▸ **EXERCISE**
Repeat verbatim only the lines from the opening of the material below through the one that contains "In3AlS6 in Cm, at 2 GPa".

◇ ◇ ◇ ◇

In2Ga2As3Sb in P3m1, at 2 GPa
functional: r2SCAN+D3(BJ)-ATM
atomic volume: 26 Å3/atom

Heusler ScPd2Sn, +1% uniaxial strain along [001]
functional: HSE06 hybrid DFT
calculated band gap: 0.0 eV
observed: unstrained ScPd2Sn (Fm-3m): band gap 0 eV (a metal, no gap)

AlHf4N4 in I4/m, at 16 GPa
functional: r2SCAN meta-GGA
remark: without LO-TO splitting
highest optical phonon frequency at Γ: 604 1/cm

ScTiZn4Al2 in P4/mmm
functional: PET-OMat-S (machine-learned potential)
elastic tensor component C11: 123.7 GPa
elastic tensor component C12: 40.48 GPa
elastic tensor component C13: 77.61 GPa
elastic tensor component C33: 98.76 GPa
elastic tensor component C44: 49.47 GPa

Au3Ni in P6_3/mmc
functional: r2SCAN meta-GGA
DOS near E_F (about ±0.2 eV): 0.577 states/eV per atom

MgCdZnSe3 in P6_3mc
functional: DFT (PBEsol)
atomic volume: 26 Å3/atom

GePb2Si2C4Sn in P1, +1% uniaxial strain along [001], other dimensions held
functional: HSE06 hybrid DFT
average distance from each atom to its closest neighbor: 2.055 Å
shortest Sn–neighbor distance in the first coordination shell: 2.196 Å
maximum distance from Sn to its first-shell neighbors: 2.267 Å

CsGeO6I in P312
functional: mBEEF
ΔE_f: -1.3 eV/atom

2H-MoTe2 in P63/mmc, +1% uniaxial strain along [0001]
functional: r2SCAN+rVV10
remark: without LO-TO splitting
highest optical phonon frequency at Γ: 293 1/cm
observed: unstrained MoTe2 (P63/mmc): highest zone-centre phonon 290 cm⁻¹ (micro-Raman)

Mo4Pt3Cu in Cmm2
functional: PET-OMat-S (machine-learned potential)
atomic volume: 15 Å3/atom

Ba2Ca2SiGeSe8 in Pm, on the lattice of Ba2Ca2SiGeS8
functional: DD-RSH-CAM
calculated band gap: 2.9 eV

GaAlBSb3 in C2221
functional: r2SCAN meta-GGA
min. optical phonon freq. at Γ (imag. as negative): 64.76 1/cm
average lattice thermal conductivity at 300 K: 27.93 W/(m·K)
average κ_L at 300 K (isotopically pure): 28.66 W/(m·K)

ScPb in Cmcm
functional: DFT-LDA
atomic volume: 24 Å3/atom

Zr2VMo in R-3m
functional: r2SCAN meta-GGA
calculated band gap: 0.0 eV

Rh10SnPb in C2/m
functional: WC
DOS near E_F (about ±0.4 eV): 1.257 states/eV per atom

Al5InAs6 in P-31m
functional: PET-OMat-S (machine-learned potential)
remark: without LO-TO splitting
highest optical phonon frequency at Γ: 287 1/cm

Hf3Mn2In in Cmmm
functional: DFT (PBEsol)
ΔE_f: -0.1 eV/atom

In3AlS6 in Cm, at 2 GPa
functional: PET-OMat-S+D3(BJ) (machine-learned potential)
atomic volume: 21 Å3/atom

NbCu2 in I4/mmm
functional: RPA@r2SCAN
ΔE_f: 0.1 eV/atom

PbNbO3 in Pm-3m
functional: MACE-MPA-0 (machine-learned potential)
remark: without LO-TO splitting
highest optical phonon frequency at Γ: 409 1/cm

Ag2CdSnSe2Te2 in Fmm2
functional: HSE06 hybrid DFT
electron band mass: 0.08 m0

MgGeSe2 in P-3m1
functional: DFT (PBEsol)
electron band mass: 0.15 m0

TiPb2O6 in P-31m
functional: WC
hole effective mass (harmonic mean over directions): 0.367 m0
modulus of rigidity (Hill average): 72.49 GPa
E_VRH: 188.7 GPa
elastic tensor component C11: 272.0 GPa
elastic tensor component C12: 141.2 GPa

Hf4ZnSnN2 in P-6m2
functional: LDA+SOC
remark: doubtful: it includes the strain energy of another functional's geometry
ΔE_f: -1.2 eV/atom

KNa2MgH5 in Immm
functional: TASK
hole effective mass (harmonic mean over directions): 1.268 m0

V6IrGa in Pm-3
functional: r2SCAN meta-GGA
mass per unit volume: 8.788 g/cc
average distance from each atom to its closest neighbor: 2.422 Å
cell length a: 4.751 Å
⟨d_NN⟩ (Ga site, 12-fold coordination): 2.663 Å

LaBiO2Se in P2_1/m
functional: r2SCAN+D3(BJ)
average high-frequency dielectric constant: 6.500
n_∞ (orientational average): 2.550

lead scandium niobate in R-3
functional: DFT (PBEsol)
atomic volume: 13 Å3/atom

Ga4PAs3 in P-43m
functional: PET-MAD-S 1.6 (machine-learned potential)
average lattice thermal conductivity at 300 K: 31.08 W/(m·K)
average κ_L at 300 K (isotopically pure): 31.69 W/(m·K)

AlGa3Se4F4 in P3m1
functional: rVV10
electron band mass: 0.22 m0

WTlOBr4 in C2/m, -0.8% biaxial strain in the (100) plane
functional: optB88-vdW
DOS near E_F (about ±0.2 eV): 0.878 states/eV per atom

La2PtNiB2N2 in P-4m2
functional: HSE06 hybrid DFT
ΔE_f: -1.1 eV/atom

4H-SiC, Ca<sub>Si</sub> center, Si_k site, net magnetic moment 2 μB when the charge is 0 and 1 μB when it is -1 by DD-r²SCAN (remark: the spin is unsure; such values missed their lab check) -> photoluminescence linewidth at 0 K for recombination of a conduction-band electron with the defect in charge state 0 0.36 eV, full width at half maximum of the emission band at 0 K for hole capture at charge -1 0.33 eV
SiO<sub>2</sub>(101) (α-cristobalite, 4.9 single silanols/nm²), band of the C-C stretch of CH bonded to two C and Hf (the higher in wavenumber of 2 such; 2 modes per cell) at the reacting site after the step O-Hf(C5H5)(NMe2)2* → O-HfH(C5H5)(NMe2)* + MeN=CH2 (earlier: HfCp(NMe2)3 binds at O-H and loses NMe2 as HNMe2), slab model with a cell area of 1.6 nm² by rev-vdW-DF2 (remark: not checked against measurements; the product may have lower forms) -> IR band intensity per simulation cell (electric field along the surface normal) 0.2 km/mol
gaseous FeI, name: iron monoiodide by ωB97M-V//ωB97X-D3(BJ) (remark: a ground state's spin is unsure) -> E(cation//cation) − E(cation//neutral) -0.12 eV, ΔE<sub>relax</sub> (anion, neutral geometry → anion geometry) -0.05 eV
gaseous LaCl3(NH3), name: amminetrichlorolanthanum by binary-encounter-Bethe (BEB) theory on Hartree-Fock orbitals with an ωB97M-V threshold (remark: not checked against measurements; Hartree-Fock's electronic state may differ from DFT's) -> electron-impact TICS at 12 eV 0.478 Å², electron-impact TICS at 15 eV 3.25 Å², electron-impact TICS at 20 eV 7.45 Å², electron-impact TICS at 30 eV 12.7 Å², electron-impact TICS at 50 eV 16.9 Å², electron-impact TICS at 70 eV 17.6 Å²
TS for inward diffusion of F at Si-terminated Mo<sub>3</sub>Si(110), 1.5 × 10¹⁴ F atoms/cm², between the preferred adsorption site and the preferred site up to 2.15 Å below the surface by rev-vdW-DF2 (remark: the saddle leads to a state with a displaced host atom) -> maximum displacement of the host atoms 1.39 Å, host-lattice strain energy 2.95 eV
H<sub>2</sub> on the (0001) surface of ruthenium by rev-vdW-DF2 -> ΔE<sub>ZPE</sub> upon adsorption 0.08 eV, adsorbate net charge from Bader charge analysis -0.05 e, Δφ on adsorption at 1.02 nm² per adsorbate -0.19 eV, highest harmonic wavenumber of the adsorbate 2277 cm⁻¹
cyclo[CH2CH2CH2CH2CH2] adsorbed on Si-terminated ZrSi2(021) (axes c < a < b) by optB88-vdW//rev-vdW-DF2 (remark: the same calculation in rev-vdW-DF2 missed its lab check on binding energies) -> ΔG of adsorption at 200 °C and a pressure of 10 Pa, harmonic adsorbate model 0.66 eV, ΔG of adsorption at 300 °C and a pressure of 10 Pa, harmonic adsorbate model 0.89 eV, ΔG of adsorption at 400 °C and a pressure of 10 Pa, harmonic adsorbate model 1.12 eV
one antimony atom incorporated on the tantalum sublattice of Al<sub>3</sub>Ta at 4.0 Å below the aluminum-terminated (110) face, Sb shifts off the site during geometry optimization by rev-vdW-DF2 (remark: this method missed its lab check on pure metals) -> ΔE for host + SbH<sub>3</sub>(g) → host with Sb in place of one Ta + 3/2 H<sub>2</sub>(g) + Ta(s) 1.39 eV
gas-phase dissociation Hdmpd → (CH3)2CCHCCH2 + CH3, parent molecule: 2,4-dimethyl-1,3-pentadiene by CCSD(T)//ωB97X-D3(BJ) (remark: not checked against measurements) -> D_0 3.74 eV
aqueous-phase reaction between H<sub>3</sub>PO<sub>4</sub> and SiH<sub>2</sub>(OH)(OSiH<sub>3</sub>) forming P(O)(OH)<sub>2</sub>(OSiH<sub>2</sub>OH) and SiH<sub>3</sub>(OH), 1 M undissociated species in pure water, implicit solvent only by DLPNO-CCSD(T)/CBS//B3LYP-D4 plus ωB97M-V/SMD solvation (remark: checked against only a few measurements) -> Gibbs free energy of reaction at 25 °C 10.7 kJ/mol
Al<sub>2</sub>O<sub>3</sub> on a 4H-SiC(0001) substrate, Al atom (bonded to 4 O at 1.81 to 2.27 Å, 2 C at 2.12 to 2.33 Å and 1 Si at 2.49 Å; 2.3 Å from the defect's centre; 0.8 Å into the amorphous Al2O3 from the interface at the C face (000-1) of 4H-SiC) at a C dangling bond (backed by three Si) (charge -1; 0.9 Å into the 4H-SiC from the interface at the C face (000-1) of 4H-SiC) in a stack by HSE06 (remark: one small model of the interface) -> Al IAO charge (ground state) 1.10 e
bare Cu(100) slab, HfCl4 adsorbed on a full inhibitor layer of (dimethylamino)trimethylsilane (bound by SiMe3(NMe2) → SiC5H14N* + ½ H2; 2.0 per nm²), 1.01 nm² periodic slab, gas held at 10 Pa by transition-state theory on r²SCAN+rVV10 (remark: not checked against measurements; it binds more strongly between the inhibitors; rates may be too high at low temperature; with estimated vibrations) -> log10 θ<sub>mol</sub>,eq (fractional, non-reactive) at 250 °C -2.7
3-hexyne adsorbed on bare monoclinic WO3(001), coverage 0.92 per nm², intact by r²SCAN+rVV10 (remark: the gap nearly closes, so it's sensitive to the cell and method) -> Q<sub>Bader</sub>(adsorbate), net 1.39 e, adsorption-induced vacuum level shift -1.38 eV
gas-phase reaction TiCp2Me2 → TiCp2Me + Me by a collision-limit estimate on ωB97M(2)//PBE0-D3(BJ) (remark: not checked against measurements) -> log10(k∞,max/s⁻¹) at 200 °C -1.6, log10(k∞,max/s⁻¹) at 300 °C 2.0, log10(k∞,max/s⁻¹) at 400 °C 4.5
bare α-Al2O3(0001), ligand transfer O* + Hacac → O-H* + acac*, which hands acac to a top Al atom (originally bonded to 3 O), 1.37 nm² cell by RPBE//r²SCAN+rVV10 (remark: not checked against measurements) -> energy of adsorption before the reaction step (negative if bound) -0.61 eV, reaction energy from the separated reactants to the product -1.67 eV
detachment of CH<sub>2</sub>CHCH<sub>2</sub> from surface-bound Al(CH<sub>2</sub>CHCH<sub>2</sub>), with both CH<sub>2</sub>CHCH<sub>2</sub> and Al staying adsorbed, on Al/Co-terminated CoAl(110) by rev-vdW-DF2 (remark: this method puts whole depositions too far uphill) -> reaction energy for separately adsorbed reactants and products 0.16 eV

Simulation summary

hexagonal Cu2Ag intermetallic in P63/mmc / PET-OMAD-S (machine-learned potential) / elastic constant C11 150.1 GPa / elastic constant C12 199.5 GPa / elastic constant C13 57.73 GPa / elastic constant C33 287.4 GPa / elastic constant C44 5.46 GPa
Ag2PtF6 in P-3m1 / SCAN (remark: doubtful: the cell is unstable against strain in DFT) / elastic constant C11 94.02 GPa / elastic constant C12 64.31 GPa / elastic constant C13 51.99 GPa / elastic constant C33 61.87 GPa / elastic constant C44 1.27 GPa
tetragonal Co4AuGa5 intermetallic in P4/mmm / SevenNet-l3i5 (machine-learned potential) / elastic constant C11 190.5 GPa / elastic constant C12 129.8 GPa / elastic constant C13 134.6 GPa / elastic constant C33 183.7 GPa / elastic constant C44 -124.6 GPa
rhombohedral lithium gold sulfide Li3AuS2 in R32 / GGA-PBEsol / elastic constant C11 42.61 GPa / elastic constant C12 31.20 GPa / elastic constant C13 20.60 GPa / elastic constant C33 33.61 GPa / elastic constant C44 -3.08 GPa
rhombohedral NpB2Si in R-3m / PET-OMat-S (machine-learned potential) / elastic constant C11 209.9 GPa / elastic constant C12 103.5 GPa / elastic constant C13 39.25 GPa / elastic constant C33 141.2 GPa / elastic constant C44 -1.76 GPa
bct Sn in I4/mmm / GFN1-xTB (tight binding) / elastic constant C11 125.7 GPa / elastic constant C12 173.1 GPa / elastic constant C13 158.7 GPa / elastic constant C33 270.8 GPa / elastic constant C44 123.4 GPa
trigonal tin zinc antimonide Sn2ZnSb2 in P3m1 / PET-MAD-S 1.6 (machine-learned potential) / elastic constant C11 42.07 GPa / elastic constant C12 15.93 GPa / elastic constant C13 17.80 GPa / elastic constant C33 38.62 GPa / elastic constant C44 -18.58 GPa
rhombohedral hafnium silver fluoride HfAgF6 in R-3 / SevenNet-0 (machine-learned potential) / elastic constant C11 8.95 GPa / elastic constant C12 4.38 GPa / elastic constant C13 7.94 GPa / elastic constant C33 28.94 GPa / elastic constant C44 -0.12 GPa
Cr3Ir in Pm-3m / SevenNet-0 (machine-learned potential) / elastic constant C11 170.4 GPa / elastic constant C12 192.0 GPa / elastic constant C44 53.78 GPa
hexagonal Cu3Bi intermetallic in P63/mmc / PET-OMAD-S (machine-learned potential) / elastic constant C11 88.84 GPa / elastic constant C12 95.72 GPa / elastic constant C13 82.49 GPa / elastic constant C33 155.2 GPa / elastic constant C44 30.82 GPa
trigonal indium yttrium aluminum nitride InYAl2N4 in P3m1 / MACE-MPA-0 (machine-learned potential) / elastic constant C11 212.7 GPa / elastic constant C12 89.24 GPa / elastic constant C13 99.98 GPa / elastic constant C33 216.3 GPa / elastic constant C44 -9.44 GPa
trigonal calcium zinc arsenide CaZn5As4 in P-3m1 / PET-MAD-S 1.6 (machine-learned potential) / elastic constant C11 70.12 GPa / elastic constant C12 95.73 GPa / elastic constant C13 33.48 GPa / elastic constant C33 114.0 GPa / elastic constant C44 -41.37 GPa
rhombohedral CdZn5Ga4 intermetallic in R-3m / SevenNet-l3i5 (machine-learned potential) / elastic constant C11 45.92 GPa / elastic constant C12 53.15 GPa / elastic constant C13 52.45 GPa / elastic constant C33 76.59 GPa / elastic constant C44 3.83 GPa
TiZr2Rh4Zn in R-3m / PET-MAD-S 1.6 (machine-learned potential) / elastic constant C11 238.4 GPa / elastic constant C12 149.5 GPa / elastic constant C13 115.7 GPa / elastic constant C33 254.3 GPa / elastic constant C44 -118.5 GPa
cubic yttrium arsenide Y3As4 in I-43d / PET-OMat-S (machine-learned potential) / elastic constant C11 55.97 GPa / elastic constant C12 92.80 GPa / elastic constant C44 -173.2 GPa
tetragonal strontium scandium sulfide SrSc2S4 in I422 / HSE (remark: doubtful: the cell is unstable against strain in DFT) / elastic constant C11 48.56 GPa / elastic constant C12 13.03 GPa / elastic constant C13 12.22 GPa / elastic constant C33 126.0 GPa / elastic constant C44 -1.16 GPa
tetragonal Ti5Pt4Al intermetallic in P4/mmm / HSE (remark: doubtful: the cell is unstable against strain in DFT) / elastic constant C11 196.3 GPa / elastic constant C12 225.2 GPa / elastic constant C13 118.9 GPa / elastic constant C33 342.7 GPa / elastic constant C44 72.61 GPa
trigonal GaAlNSb in P3m1 / GGA-PBEsol (remark: doubtful: the cell is unstable against strain in DFT) / elastic constant C11 161.1 GPa / elastic constant C12 84.17 GPa / elastic constant C13 15.86 GPa / elastic constant C33 79.18 GPa / elastic constant C44 -42.35 GPa
tetragonal zirconium molybdenum germanide Zr2MoGe2 in P4/mbm / r²SCAN (remark: doubtful) / elastic constant C11 203.7 GPa / elastic constant C12 205.1 GPa
tetragonal VRe8 intermetallic in I4/mmm / r²SCAN (remark: doubtful: the cell is unstable against strain in DFT) / elastic constant C11 360.9 GPa / elastic constant C12 419.0 GPa / elastic constant C13 310.7 GPa / elastic constant C33 474.9 GPa / elastic constant C44 183.3 GPa
Ca3Al3Sn2VO14 in P321 / MACE-MPA-0 (machine-learned potential) / elastic constant C11 46.87 GPa / elastic constant C12 149.4 GPa / elastic constant C13 65.25 GPa / elastic constant C33 193.5 GPa / elastic constant C44 17.78 GPa
rhombohedral rhodium platinum silicide Rh4PtSi2 in R-3m, using the Rh4NiSi2 cell parameters / MACE-MPA-0 (machine-learned potential) / elastic constant C11 378.3 GPa / elastic constant C12 390.8 GPa / elastic constant C13 259.7 GPa / elastic constant C33 315.2 GPa / elastic constant C44 89.77 GPa
trigonal Pb2In2S3Po2 in P-3m1 / rVV10 (remark: doubtful: the cell is unstable against strain in DFT) / elastic constant C11 19.17 GPa / elastic constant C12 56.01 GPa / elastic constant C13 24.38 GPa / elastic constant C33 51.08 GPa / elastic constant C44 -10.37 GPa
LiLaNiSi in F-43m / GGA-PBEsol (remark: doubtful: the cell is unstable against strain in DFT) / elastic constant C11 170.7 GPa / elastic constant C12 51.08 GPa / elastic constant C44 -18.57 GPa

◇ ◇ ◇ ◇

▸ **EXPECTED ANSWER**
In2Ga2As3Sb in P3m1, at 2 GPa
functional: r2SCAN+D3(BJ)-ATM
atomic volume: 26 Å3/atom

Heusler ScPd2Sn, +1% uniaxial strain along [001]
functional: HSE06 hybrid DFT
calculated band gap: 0.0 eV
observed: unstrained ScPd2Sn (Fm-3m): band gap 0 eV (a metal, no gap)

AlHf4N4 in I4/m, at 16 GPa
functional: r2SCAN meta-GGA
remark: without LO-TO splitting
highest optical phonon frequency at Γ: 604 1/cm

ScTiZn4Al2 in P4/mmm
functional: PET-OMat-S (machine-learned potential)
elastic tensor component C11: 123.7 GPa
elastic tensor component C12: 40.48 GPa
elastic tensor component C13: 77.61 GPa
elastic tensor component C33: 98.76 GPa
elastic tensor component C44: 49.47 GPa

Au3Ni in P6_3/mmc
functional: r2SCAN meta-GGA
DOS near E_F (about ±0.2 eV): 0.577 states/eV per atom

MgCdZnSe3 in P6_3mc
functional: DFT (PBEsol)
atomic volume: 26 Å3/atom

GePb2Si2C4Sn in P1, +1% uniaxial strain along [001], other dimensions held
functional: HSE06 hybrid DFT
average distance from each atom to its closest neighbor: 2.055 Å
shortest Sn–neighbor distance in the first coordination shell: 2.196 Å
maximum distance from Sn to its first-shell neighbors: 2.267 Å

CsGeO6I in P312
functional: mBEEF
ΔE_f: -1.3 eV/atom

2H-MoTe2 in P63/mmc, +1% uniaxial strain along [0001]
functional: r2SCAN+rVV10
remark: without LO-TO splitting
highest optical phonon frequency at Γ: 293 1/cm
observed: unstrained MoTe2 (P63/mmc): highest zone-centre phonon 290 cm⁻¹ (micro-Raman)

Mo4Pt3Cu in Cmm2
functional: PET-OMat-S (machine-learned potential)
atomic volume: 15 Å3/atom

Ba2Ca2SiGeSe8 in Pm, on the lattice of Ba2Ca2SiGeS8
functional: DD-RSH-CAM
calculated band gap: 2.9 eV

GaAlBSb3 in C2221
functional: r2SCAN meta-GGA
min. optical phonon freq. at Γ (imag. as negative): 64.76 1/cm
average lattice thermal conductivity at 300 K: 27.93 W/(m·K)
average κ_L at 300 K (isotopically pure): 28.66 W/(m·K)

ScPb in Cmcm
functional: DFT-LDA
atomic volume: 24 Å3/atom

Zr2VMo in R-3m
functional: r2SCAN meta-GGA
calculated band gap: 0.0 eV

Rh10SnPb in C2/m
functional: WC
DOS near E_F (about ±0.4 eV): 1.257 states/eV per atom

Al5InAs6 in P-31m
functional: PET-OMat-S (machine-learned potential)
remark: without LO-TO splitting
highest optical phonon frequency at Γ: 287 1/cm

Hf3Mn2In in Cmmm
functional: DFT (PBEsol)
ΔE_f: -0.1 eV/atom

In3AlS6 in Cm, at 2 GPa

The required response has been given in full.